Satellite Inference of Thermals and Cloud Base Updraft Speeds Based on Retrieved Surface and Cloud Base Temperatures

Abstract:

Updraft speeds of thermals have always been difficult to measure, despite the significant role they play in transporting pollutants and in cloud formation and precipitation. In this study, updraft speeds measured by Doppler lidar are found to be correlated with the observed planetary boundary layer (PBL) and surface properties in the buoyancy-driven PBL over the Southern Great Plains (SGP) site operated by the U.S. Department of Energy’s Atmospheric Radiation Program (ARM). Based on the found relationships, two approaches are proposed to estimate both maximum (W_max ) and cloud base (Wb ) updraft speeds.
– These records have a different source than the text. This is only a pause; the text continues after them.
ML estimates for known or invented materials (not calculations)

We ran ML-r²SCAN shifted to the HSE06 gap on In₇Mg₁₄Dy₂P₇O₄₅ (C2/c, no. 15) and found that its onset of direct absorption at 1 per μm is 5.21 eV.
We ran ML-r²SCAN on CaIn3Zn3 (P63/m) and found that its absorption of a small sphere in water (400 to 700 nm) is 7.67 μm²/μm³.
We ran ML-HSE06 with spin–orbit coupling on the Al₀.₉₃₇₅Ga₀.₀₆₂₅As₀.₁₈₇₅Sb₀.₈₁₂₅/InAs heterojunction (substrate: GaSb(001)) and found that its predicted first layer's gap is 1.42 eV.
When AgFeMgSc (F4̄3m, no. 216) is calculated with ML-r²SCAN, the reflectance (650 nm) is 59.5 %.
We ran ML-r²SCAN on Ga₉Mo₂Ca (P4/mmm, no. 123) and found that its sunlight absorbed by an opaque piece is 46.6 %.
When Y₅Te₅Se₂ (C2/m, no. 12) is calculated with ML-r²SCAN+rVV10, the width of hyperbolic range is 0.339 eV.
We ran ML-HSE06 on FrMgAsO4 (P21/m) and found that its net magnetic moment is 0.000 μB per atom.
When RbPuHBr6 (P1) is calculated with ML-r²SCAN+rVV10, the distance to the next conduction band of its spin is 0.08 eV.
When Vac_{O}⁰ in IrAl₃Be₂O₈ (Fd3̄m, no. 227) (O-rich) is calculated with ML-r²SCAN, the change of net moment is 0.00 μB.
We ran ML-r²SCAN on GaAu₂Mn₂Ba₂O₈Cl (P4/mmm, no. 123) and found that its hole mass (in the ab plane) is 1.18 m_e.
We ran ML-r²SCAN on Al₄InRh₃La₂ (P4̄m2, no. 115) and found that its permittivity at 633 nm (ε1) is -2.4.
We ran ML-r²SCAN on Mg3AgBi6Au2 (C2/m) and found that its interband ε2 (5 eV) is 4.53.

The required input data are PBL height, 10-m horizontal wind speed, wind shear, surface skin temperature and 2-m air temperature. The application for remote sensing of updraft speeds in cloud-topped PBL from space was tested by using satellite-retrieved surface and cloud base temperature in combination with European Centre for Medium-Range Weather Forecasts (ECMWF) ERA-Interim reanalysis data. Validation against lidar-measured updraft speeds indicates the feasibility of retrieving W_max (root-mean-square error, RMSE, is 0.32 m/s) and W_b (RMSE is 0.42 m/s) for global coverage. This information is essential to advance the understanding of aerosol-cloud interactions. This method does not work for stable or mechanically-driven PBL.